The interactive tool allows users to geographically map queer memories and landmarks, recording “the cartography of queer life”.
Sifting through notes pinned against Melbourne’s most recognisable fixtures was beautiful and haunting; a showcase of the breadth of our queer experience, but too often a reminder at the fragility of our spaces.
Bars previously dedicated to lesbian and queer women now stand as sanitised vessels – a history lost, almost.
Image: Alexander Popov
What surprised me most was how the spaces we’ve held onto have evolved over time.
A message stamped to Australia’s longest running gay-owned bar The Laird, read: “Used to go to Leather Pride meetings here in the 90s and stick around for a while after, before heading to the Glasshouse down the road. Such a formative experience. Now it’s men only and it makes me sad.”
It was my own naivety that presumed their door policies were rusted relics of legacy and tradition. The Laird, I had thought, simply always catered exclusively to men.

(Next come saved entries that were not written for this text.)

Estimates, from a fitted model

For each compound: ML-estimated total thermal conductivity [W/(m K)]; ML-estimated bulk modulus [GPa]
CdCuCl4 1.20, 22.9
Bi<sub>4</sub>GeS<sub>7</sub> 0.72, 41.8
GeSbTe3 0.69, 35.5
monoclinic Ba<sub>3</sub>InSb<sub>3</sub> (space group P2<sub>1</sub>/c) 0.80, 30.1
Ce<sub>3</sub>Ti<sub>0.9</sub>Ir<sub>0.1</sub>O<sub>0.87</sub> 1.24, 62
CoNb<sub>2</sub>Se<sub>4</sub> 1.88, 83
Cu<sub>2</sub>SrTe<sub>2</sub> 1.09, 48.7
Ir0.6Co0.4Sb3 9.0, 108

Machine-learning estimates.

ML-r2SCAN+rVV10 run on tetragonal HgInGaSe4(100) surface (I-4) finished: γ_surf = 0.5 J/m^2
ML-r²SCAN run on rhombohedral BeCN2(0001) surface (R-3m) finished: γ_surf = 0.3 J/m^2
ML-r²SCAN run on monoclinic TiVWMo3(013) surface (P2_1/m) finished: γ_surf = 3.1 J/m^2
ML-r2SCAN+rVV10 run on LiNaB2Te4 (I-4), (102) surface finished: γ_surf = 0.4 J/m^2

According to ML-r2SCAN meta-GGA, Al8BCr9Re3Si12 (P4132, No. 213) has an energy of formation of -0.2 eV/atom.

KAl(CO₃)(OH)₂ (potassium aluminum carbonate hydroxide) [Imma, No. 74] by ML-DFT-r2SCAN → static relative permittivity 5.84
Ti (titanium) [P6₃/mmc, No. 194], dilute Ca solute by ML-DFT-r2SCAN → solution energy E_sol (elemental solute reference) 2.17 eV
GaAs₁₋ₓSbₓ (x = 0.625)/In₀.₃₇₅Ga₀.₆₂₅As₀.₉₃₇₅P₀.₀₆₂₅ heterostructure on a (001) InP substrate by ML-HSE06+SOC (remark: this method failed a lab check) → valence band offset (first layer relative to the second layer) 0.47 eV
In₀.₅Al₀.₅As₀.₀₆₂₅P₀.₉₃₇₅/GaAs₁₋ₓPₓ (x = 0.3125) heterostructure on a (110) AlAs substrate by ML-HSE06+SOC (remark: this method failed a lab check) → valence band offset (first layer relative to the second layer) -0.61 eV
GdHf₂Co₂Sn₆ [Pmm2, No. 25], (111)-oriented surface by ML-DFT-r2SCAN → surface energy γ 1.11 J m-2
Ti₄GeIr [C2/m, No. 12], (101)-oriented surface by ML-DFT-r2SCAN → surface energy γ 2.07 J m-2
Au2P3S [P21], (010) surface by ML-r2SCAN+rVV10 → surface energy γ 0.55 J m-2
Mg₂Pb₃O₈ [P4₃32, No. 212] by ML-r2SCAN0 → static relative permittivity 10.3
Zr₀.₈₂Al₀.₁₈O₀.₇₆₄N₀.₇₆₄ glass by ML-r2SCAN+rVV10 (remark: a learned potential made the glass) → density 5.25 g/cc
(Ga₂O₃)₀.₂₂₁(In₂O₃)₀.₂₀₇(SnO₂)₀.₄(ZnO)₀.₁₇₁ glass by ML-DFT-r2SCAN (remark: a learned potential made the glass) → static relative permittivity 14.3
LaNiAl₄ [Pmma, No. 51] by ML-DFT-PBEsol → estimated bandgap energy 0.00 eV
ZrN (100)/single-layer TiS₃ by ML-r2SCAN+rVV10 → work of separation without relaxation 2.78 J m-2
amorphous Al65Hf19Si16 oxide by ML-r2SCAN+rVV10 (remark: a learned potential made the glass) → tensile modulus 138 GPa
Ti₃Rh₃Ge₂Si [P6̄2m, No. 189] by ML-DFT-r2SCAN → plasma energy 2.59 eV
Sn₁₂Ge₂₇Si₃₄Se₂₇ glass by ML-r2SCAN+rVV10 (remark: a learned potential made the glass) → ΔE_form -0.04 eV per atom
CdSnSb₂ [Pna2₁, No. 33] by ML-DFT-r2SCAN → shear modulus 19.6 GPa
cubic PtAl (111)/tetragonal ZnGeP₂ (110) interface, coincidence cell 2 by ML-r2SCAN+rVV10 with HSE06 band edges (remark: this method failed a lab check) → n-type barrier height 1.20 eV
CsRbSb₃Se₆ [Cmcm, No. 63] by ML-r2SCAN+rVV10 → incompressibility 22.0 GPa
Nd₂MgGeSe₆ [C2/m, No. 12], (311̄)-oriented surface by ML-DFT-r2SCAN → surface energy γ 0.40 J m-2
SrBiO₂Br [Cmcm, No. 63], (131)-oriented surface by ML-DFT-r2SCAN → valence band maximum below the vacuum level 5.30 eV
ZrW2N4 [Pbcn] by ML-DFT-r2SCAN → conduction-band effective mass 0.69 m0
Tl₂MnSnSe₄ [I4̄2m, No. 121] by ML-DFT-r2SCAN → static relative permittivity 27.8
amorphous Sc₀.₆Zr₀.₄O₁.₇ in contact with InAlAs₂ by ML-r2SCAN with hybrid band edges (remark: a learned potential made the glass; this method failed a lab check) → conduction band offset (CBO, the insulator minus the semiconductor) 1.61 eV
amorphous Hf61La23Ta16 oxide by ML-r2SCAN+rVV10 (remark: a learned potential made the glass) → tensile modulus 120 GPa
C₅H₁₀N₂O₆ [Pm, No. 6] by ML-r2SCAN+rVV10 → shear modulus 9.3 GPa
orthorhombic FeSe₂ (101)/orthorhombic Rh₂O₃ (100) heterointerface by ML-r2SCAN+rVV10 with HSE06 band edges → valence band offset (film relative to the substrate) 0.34 eV
ordered Sb₂Se₂.₅S₀.₅ [P2₁/m, No. 11] by ML-r2SCAN+rVV10 → hole mass 0.79 m0
Ta₂C (tantalum hemicarbide) [P3̄m1, No. 164], Ta vacancy diffusion, path: the easiest by ML-r2SCAN on a learned potential's paths → migration barrier E_m 3.14 eV
Cmcm TiSi2(010) on P6/mmm SrPd5(10-10) by ML-r2SCAN+rVV10 (remark: this method failed a lab check) → work of separation 4.22 J m-2
MoLi₁₁B₄ [P1, No. 1] by ML-DFT-HSE06 → estimated bandgap energy 0.00 eV
Ga3WB7 [Cmcm], W and Ga on each other's sites, charge: 0 by ML-DFT-r2SCAN → total energy change on exchanging the positions of two nearby atoms 2.53 eV
Ce3HfO8 [C2/c] by ML-DFT-HSE06 → electronic dielectric constant 5.44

Predictions of a model fitted to DFT for materials that may not exist (not first-principles results)

Formula, Symmetry, System, Method, Result
Rb2LaCl5, Pnma, carriers: holes, "ML-HSE06 with spin-orbit coupling where it matters, averaged at 300 K", ⟨m_h*⟩ (HSE06) 6.5 m0
Fe10MgO2(PO4)6, P-1, -, ML-r2SCAN, hole mass 43 m0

Learned estimates of DFT results for possibly hypothetical materials (not simulated directly)

crystal	space group	theory	mean electron effective mass [m_e]
LiZnInS3	R3m	ML-r2SCAN meta-GGA	0.28
AgCuHgSiSe4	I-4	ML-r2SCAN meta-GGA	0.077
Ca2AlNbO6	P21/c, No. 14	ML-r²SCAN+rVV10	1.62
scheelite lutetium(III) phosphate	-	ML-r2SCAN meta-GGA	1.75
Cs2LiYCl6 (caesium lithium yttrium chloride)	Fm-3m, No. 225	ML-r²SCAN+rVV10	2.06
InTlRhF6	P312, No. 149	ML-r2SCAN meta-GGA	11.7
LaZn2Bi3As2O5	P-1, No. 2	ML-r2SCAN meta-GGA	0.31
MgAl2SiP4	P-42m	ML-r²SCAN+rVV10	0.34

# Output of a DFT surrogate for known or invented materials (not calculations)

| Crystal | Space group | Theory | Result |
|---|---|---|---|
| K3Sc3Al4Ni2 | Pm-3m | ML-DFT (r2SCAN) | states at the Fermi level 0.509 per eV per atom |
| monoclinic C(VO)₂(PO₄)₂ | P2₁/c | ML-r²SCAN+U | elastic constant (C11) 133 GPa |
| trigonal Ba₂PF | P-3m1 | ML-r²SCAN shifted to the HSE06 gap | birefringence at 589 nm 0.27 |
| cubic ScPt₂Pd | F-43m | ML-DFT (r2SCAN) | reflectance (550 nm) 55.3 % |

A little extra digging on their official website aligned with the geotag: “In 1998 The Laird and Club 80 were granted ‘Male-only’ status by the Victorian Civil and Administrative Tribunal (VCAT) in deference to their history and service to the gay community.”
How is gender expression policed? What markers and characteristics do our literal gatekeepers lean into when making their judgements?
Is self-identification enough? Or must we perform our gender in a way that satisfies the cultural undercurrent of the space?
Wet on Wellington, a popular Melbourne-based pool, sauna and sex-on-premise venue, is grappling with these very questions.
Earlier this year, they issued a survey to gauge their patron’s comfort in welcoming trans men through their doors.
Whether intentional or not, the survey’s three questions were transphobic, ignorant and altogether harmful. The venue has since issued an apology, vowing to work with community to redress the establishment’s attitudes.
But hidden in the survey was a fourth, more important, question: what relevance do exclusionary “gay male-only” spaces hold in 2021?
Queer spaces can indeed be optimised for exclusion, carefully curated to welcome particular demographics over others. This curation was notably exemplified in Poof Doof’s 2019 photo brief scandal.
A problematic document came to light from Poof Doof’s past, instructing photographers to exclusively focus on muscular cis men. Both sexism and body-shaming stained the document.
The club’s management quickly spoke against it, promising that the space had evolved to cater for “everyone”.
But the brief was an apt reminder of how privilege is distributed. It showed exclusion didn’t always have to hinge on a door policy.
Every space needs its own hook. But the existence of spaces reserved exclusively for men has always struck me as peculiar.
White gay cisgender men hold hegemony under our queer umbrella. We dominate representation in television, film, pop culture. We dominate visibility in advertising, social campaigns, business.
We dominate – through body count alone – the queer spaces we have ready access to.
I therefore understand the need for spaces without us. Spaces where communities and cultures can breathe and thrive without our influence and surveillance.
While the existence of “cis” spaces is wholly problematic, our persistence to segregate space across the increasingly blurred lines of gender also warrants a deeper interrogation.
What relevance do male-only spaces hold at a time where many reject the binary altogether? Spaces that definitionally cater to cisgender men like myself seemingly only protect us from any promise of difference and diversity.
Wet on Wellington states that it “has always been a welcoming, safe & inclusive place for cis males”. I’m unsure of what threat the cis male-only sauna imagines when pointing to its in-built safety.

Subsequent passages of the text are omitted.